• **ACTIVITY**
The lines from the start of the records through the one containing "When InSb (zincblende, F-43m)" are to be transcribed exactly, and nothing else.

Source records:
+++

First-principles data

Q: What does MACE-MPA-0 (machine-learned potential) give for BaMnPBi (space group I4/mmm) (remark: not the ground state)?
A: The shear modulus (Hill average) is 25.09 GPa, the Young's modulus (Hill average) is 59.69 GPa, the elastic constant C11 is 66.52 GPa, the elastic constant C12 is 10.55 GPa, the elastic constant C13 is 16.04 GPa and the elastic constant C33 is 70.88 GPa.

Task: estimate the SevenNet-l3i5 (machine-learned potential) result for Hf₃Zr₂Si₄N (space group R3m) (remark: doubtful: it relaxed to a cell whose proportions differ from the given one's by over 8%).
Answer: shear modulus (Hill average) 50.07 GPa, Young's modulus (Hill average) 135.6 GPa, elastic constant C11 203.6 GPa, elastic constant C12 103.6 GPa, elastic constant C13 144.6 GPa and elastic constant C33 217.3 GPa

Q: What does SevenNet-l3i5 (machine-learned potential) give for HfNbSi₂O₈ (space group P2)?
A: The shear modulus (Hill average) is 51.16 GPa, the Young's modulus (Hill average) is 140.7 GPa, the Poisson's ratio (Hill average) is 0.375, the longitudinal speed of sound in a polycrystal is 6.713 km/s, the transverse speed of sound in a polycrystal is 2.998 km/s and the elastic Debye temperature is 451.8 K.

Q: What does PET-OMAD-S (machine-learned potential) give for ordered AlP₀.₈As₀.₂ (space group Cm)?
A: The shear modulus (Hill average) is 41.22 GPa, the Young's modulus (Hill average) is 105.4 GPa, the Poisson's ratio (Hill average) is 0.279, the Vickers hardness (empirical estimate) is 6.224 GPa, the longitudinal speed of sound in a polycrystal is 7.122 km/s and the transverse speed of sound in a polycrystal is 3.944 km/s.

Task: estimate the DFT (PBE) result for wurtzite indium antimonide (space group P6₃mc).
Answer: shear modulus (Hill average) 18.71 GPa, Young's modulus (Hill average) 47.92 GPa, elastic constant C11 63.18 GPa, elastic constant C12 25.68 GPa, elastic constant C13 18.86 GPa and elastic constant C33 74.83 GPa
When InSb (zincblende, F-43m) is measured, the shear modulus is 24.2 GPa (isotropic polycrystal average) and the Young's modulus is 61.9 GPa (isotropic polycrystal average).

Q: What does PET-OMAD-S (machine-learned potential) give for KNaPdH₄ (space group I-4m2)?
A: The shear modulus (Hill average) is 8.62 GPa, the Young's modulus (Hill average) is 22.37 GPa, the elastic constant C11 is 29.98 GPa, the elastic constant C12 is 15.25 GPa, the elastic constant C13 is 8.44 GPa and the elastic constant C33 is 41.68 GPa.

Q: What does PET-OMAD-S (machine-learned potential) give for ordered Ba₀.₅Sr₀.₅Ga₅ (space group P6/mmm)?
A: The shear modulus (Hill average) is 14.83 GPa, the Young's modulus (Hill average) is 40.37 GPa, the elastic constant C11 is 66.31 GPa, the elastic constant C12 is 33.63 GPa, the elastic constant C13 is 39.65 GPa and the elastic constant C33 is 83.47 GPa.

Q: What does MACE-MPA-0 (machine-learned potential) give for KBaSnNbO₆ (space group F-43m)?
A: The shear modulus (Hill average) is 88.89 GPa, the Young's modulus (Hill average) is 219.6 GPa, the elastic constant C11 is 267.9 GPa, the elastic constant C12 is 73.64 GPa, the elastic constant C44 is 83.78 GPa and the Poisson's ratio (Hill average) is 0.235.

Q: What does DFT-LDA give for ordered Zn₀.₇₅Cd₀.₂₅S₀.₇₅Se₀.₂₅ (space group Amm2)?
A: The shear modulus (Hill average) is 28.86 GPa, the Young's modulus (Hill average) is 76.77 GPa, the Poisson's ratio (Hill average) is 0.330, the longitudinal speed of sound in a polycrystal is 4.852 km/s and the transverse speed of sound in a polycrystal is 2.444 km/s.

Task: estimate the EAM (force field) result for FePtNi2 (space group Fm-3m).
Answer: shear modulus (Hill average) 60.29 GPa, Young's modulus (Hill average) 164.8 GPa, elastic constant C11 235.4 GPa, elastic constant C12 190.7 GPa, elastic constant C44 114.0 GPa and Poisson's ratio (Hill average) 0.366

Task: estimate the PET-MAD-S 1.6 (machine-learned potential) result for NaAg4Cl5 (space group C2/m).
Answer: shear modulus (Hill average) 8.58 GPa and Young's modulus (Hill average) 24.12 GPa

Q: What does SevenNet-0 (machine-learned potential) give for NaInF₄ (space group R-3m)?
A: The shear modulus (Hill average) is 21.84 GPa, the Young's modulus (Hill average) is 58.22 GPa, the elastic constant C11 is 102.5 GPa, the elastic constant C12 is 64.61 GPa, the elastic constant C13 is 34.10 GPa and the elastic constant C33 is 72.41 GPa.

Q: What does PET-OMAD-S (machine-learned potential) give for Cs₂PdC₂ (space group P-3m1)?
A: The shear modulus (Hill average) is 11.68 GPa, the Young's modulus (Hill average) is 31.23 GPa, the elastic constant C11 is 31.58 GPa, the elastic constant C12 is 18.28 GPa, the elastic constant C13 is 10.65 GPa and the elastic constant C33 is 217.4 GPa.

Task: estimate the PET-MAD-S 1.6 (machine-learned potential) result for L12 PdCu₃ (space group Pm-3m).
Answer: shear modulus (Hill average) 54.51 GPa, Young's modulus (Hill average) 144.4 GPa, elastic constant C11 177.2 GPa, elastic constant C12 117.1 GPa, elastic constant C44 81.11 GPa and Poisson's ratio (Hill average) 0.325

Q: What does SevenNet-0 (machine-learned potential) give for NbMoCo₄ (space group F-43m)?
A: The shear modulus (Hill average) is 57.91 GPa, the Young's modulus (Hill average) is 159.6 GPa, the elastic constant C11 is 281.1 GPa, the elastic constant C12 is 186.8 GPa and the elastic constant C44 is 66.42 GPa.

Task: estimate the SevenNet-0 (machine-learned potential) result for ordered Ca₀.₅Sr₀.₅RuO₃ (space group Imm2).
Answer: shear modulus (Hill average) 38.49 GPa, Young's modulus (Hill average) 106.8 GPa, Poisson's ratio (Hill average) 0.387, longitudinal speed of sound in a polycrystal 6.013 km/s, transverse speed of sound in a polycrystal 2.579 km/s and elastic Debye temperature 376.7 K

Q: What does MACE-MPA-0 (machine-learned potential) give for KZnLaH6 (space group P3m1)?
A: The shear modulus (Hill average) is 34.41 GPa, the Young's modulus (Hill average) is 82.98 GPa, the elastic constant C11 is 98.04 GPa, the elastic constant C12 is 27.25 GPa, the elastic constant C13 is 24.34 GPa and the elastic constant C33 is 77.81 GPa.

Task: estimate the PET-OMat-S (machine-learned potential) result for ordered Cd₀.₅Hg₀.₅CuS₂ (space group P3m1).
Answer: shear modulus (Hill average) 14.93 GPa, Young's modulus (Hill average) 41.43 GPa, elastic constant C11 79.47 GPa, elastic constant C12 49.98 GPa, elastic constant C13 45.89 GPa and elastic constant C33 117.4 GPa

Q: What does SevenNet-l3i5 (machine-learned potential) give for Lu2Mn2O7 (space group Fd-3m)?
A: The shear modulus (Hill average) is 97.83 GPa, the Young's modulus (Hill average) is 250.2 GPa, the elastic constant C11 is 323.3 GPa, the elastic constant C12 is 121.0 GPa, the elastic constant C44 is 95.69 GPa and the Poisson's ratio (Hill average) is 0.279.

Q: What does MACE-MPA-0 (machine-learned potential) give for Pt₄IrAl₃ (space group P3m1)?
A: The shear modulus (Hill average) is 60.78 GPa, the Young's modulus (Hill average) is 165.3 GPa, the elastic constant C11 is 253.5 GPa, the elastic constant C12 is 154.0 GPa, the elastic constant C13 is 151.5 GPa and the elastic constant C33 is 366.8 GPa.

Task: estimate the DFT (PBEsol) result for tin monosulfide (space group Fm-3m) (lattice parameters set to PbS values).
Answer: shear modulus (Hill average) 29.60 GPa, Young's modulus (Hill average) 72.52 GPa, elastic constant C11 107.8 GPa, elastic constant C12 12.05 GPa and elastic constant C44 21.23 GPa
Measurements on unstrained SnS (Pnma) find a shear modulus of 23.11 GPa (polycrystal, 97% dense, ultrasonic speeds) and a Young's modulus of 39.6 GPa (ultrasonic pulse echo).

Q: What does PET-MAD-S 1.6 (machine-learned potential) give for Nb2GeSn (space group P-6m2)?
A: The shear modulus (Hill average) is 57.64 GPa, the Young's modulus (Hill average) is 152.6 GPa and the Poisson's ratio (Hill average) is 0.323.

Q: What does rigid-ion Morse (force field) give for Ba₂SrZr₃O₉ (space group P4/mmm)?
A: The shear modulus (Hill average) is 102.5 GPa, the Young's modulus (Hill average) is 258.5 GPa, the elastic constant C11 is 383.1 GPa, the elastic constant C12 is 80.08 GPa, the elastic constant C13 is 79.12 GPa and the elastic constant C33 is 383.6 GPa.

Q: What does PET-OMat-S (machine-learned potential) give for ordered Cd₀.₅Hg₀.₅S₀.₅Se₀.₅ (space group P3m1)?
A: The shear modulus (Hill average) is 14.87 GPa, the Young's modulus (Hill average) is 40.34 GPa, the elastic constant C11 is 66.94 GPa, the elastic constant C12 is 39.58 GPa, the elastic constant C13 is 32.21 GPa and the elastic constant C33 is 79.62 GPa.

Task: estimate the r2SCAN+rVV10 result for BaHgO₂ (space group R-3m).
Answer: shear modulus (Hill average) 8.84 GPa, Young's modulus (Hill average) 25.15 GPa, elastic constant C11 64.18 GPa, elastic constant C12 34.45 GPa and elastic constant C13 49.09 GPa

Q: What does EAM (force field) give for Cu3Co2Ni (space group P4/mmm)?
A: The shear modulus (Hill average) is 66.12 GPa, the Young's modulus (Hill average) is 172.4 GPa, the elastic constant C11 is 265.4 GPa, the elastic constant C12 is 59.89 GPa, the elastic constant C13 is 120.5 GPa and the elastic constant C33 is 187.0 GPa.

Q: What does PET-MAD-S 1.6 (machine-learned potential) give for YAlN2 (space group R-3m)?
A: The shear modulus (Hill average) is 111.9 GPa, the Young's modulus (Hill average) is 279.3 GPa, the elastic constant C11 is 331.7 GPa, the elastic constant C12 is 133.3 GPa, the elastic constant C13 is 72.33 GPa and the elastic constant C33 is 445.6 GPa.

Q: What does PET-OMat-S (machine-learned potential) give for ordered Sn₀.₅Si₀.₅S₂ (space group I-4)?
A: The shear modulus (Hill average) is 10.76 GPa, the Young's modulus (Hill average) is 26.34 GPa, the elastic constant C11 is 31.44 GPa, the elastic constant C12 is -1.29 GPa, the elastic constant C13 is 15.67 GPa and the elastic constant C33 is 28.63 GPa.

Q: What does PET-OMAD-S (machine-learned potential) give for ordered LuIn₁.₅Ga₁.₅ (space group Pmm2)?
A: The shear modulus (Hill average) is 26.15 GPa and the Young's modulus (Hill average) is 69.16 GPa.

Q: What does PET-OMat-S (machine-learned potential) give for SrHfSb₂Te₂ (space group P4mm)?
A: The shear modulus (Hill average) is 22.21 GPa, the Young's modulus (Hill average) is 57.27 GPa, the elastic constant C11 is 72.83 GPa, the elastic constant C12 is 51.88 GPa, the elastic constant C13 is 21.75 GPa and the elastic constant C33 is 74.80 GPa.

Q: What does r2SCAN meta-GGA give for Gd2O3 (space group P-4m2)?
A: The shear modulus (Hill average) is 46.39 GPa, the Young's modulus (Hill average) is 122.4 GPa, the elastic constant C11 is 191.2 GPa, the elastic constant C12 is 99.04 GPa, the elastic constant C13 is 58.23 GPa and the elastic constant C33 is 201.6 GPa.
As measured, Gd2O3 (monoclinic, C2/m) has a shear modulus of 58 GPa (polycrystal, 293 K, zero porosity, read from graph). As measured, Gd2O3 (phase not stated) has a Young's modulus of 124 GPa (ceramic, containing about 2% Tb, sintered at 1500 C).

Task: estimate the DFT (PBEsol) result for ordered Cd₀.₂₅Zn₀.₇₅S (space group P-43m) (lattice parameters set to CdZn₃Se₄ values).
Answer: shear modulus (Hill average) 27.22 GPa, Young's modulus (Hill average) 65.12 GPa, elastic constant C11 61.53 GPa, elastic constant C12 22.81 GPa and elastic constant C44 34.21 GPa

+++

• **RESPONSE TO THIS TASK**
First-principles data

Q: What does MACE-MPA-0 (machine-learned potential) give for BaMnPBi (space group I4/mmm) (remark: not the ground state)?
A: The shear modulus (Hill average) is 25.09 GPa, the Young's modulus (Hill average) is 59.69 GPa, the elastic constant C11 is 66.52 GPa, the elastic constant C12 is 10.55 GPa, the elastic constant C13 is 16.04 GPa and the elastic constant C33 is 70.88 GPa.

Task: estimate the SevenNet-l3i5 (machine-learned potential) result for Hf₃Zr₂Si₄N (space group R3m) (remark: doubtful: it relaxed to a cell whose proportions differ from the given one's by over 8%).
Answer: shear modulus (Hill average) 50.07 GPa, Young's modulus (Hill average) 135.6 GPa, elastic constant C11 203.6 GPa, elastic constant C12 103.6 GPa, elastic constant C13 144.6 GPa and elastic constant C33 217.3 GPa

Q: What does SevenNet-l3i5 (machine-learned potential) give for HfNbSi₂O₈ (space group P2)?
A: The shear modulus (Hill average) is 51.16 GPa, the Young's modulus (Hill average) is 140.7 GPa, the Poisson's ratio (Hill average) is 0.375, the longitudinal speed of sound in a polycrystal is 6.713 km/s, the transverse speed of sound in a polycrystal is 2.998 km/s and the elastic Debye temperature is 451.8 K.

Q: What does PET-OMAD-S (machine-learned potential) give for ordered AlP₀.₈As₀.₂ (space group Cm)?
A: The shear modulus (Hill average) is 41.22 GPa, the Young's modulus (Hill average) is 105.4 GPa, the Poisson's ratio (Hill average) is 0.279, the Vickers hardness (empirical estimate) is 6.224 GPa, the longitudinal speed of sound in a polycrystal is 7.122 km/s and the transverse speed of sound in a polycrystal is 3.944 km/s.

Task: estimate the DFT (PBE) result for wurtzite indium antimonide (space group P6₃mc).
Answer: shear modulus (Hill average) 18.71 GPa, Young's modulus (Hill average) 47.92 GPa, elastic constant C11 63.18 GPa, elastic constant C12 25.68 GPa, elastic constant C13 18.86 GPa and elastic constant C33 74.83 GPa
When InSb (zincblende, F-43m) is measured, the shear modulus is 24.2 GPa (isotropic polycrystal average) and the Young's modulus is 61.9 GPa (isotropic polycrystal average).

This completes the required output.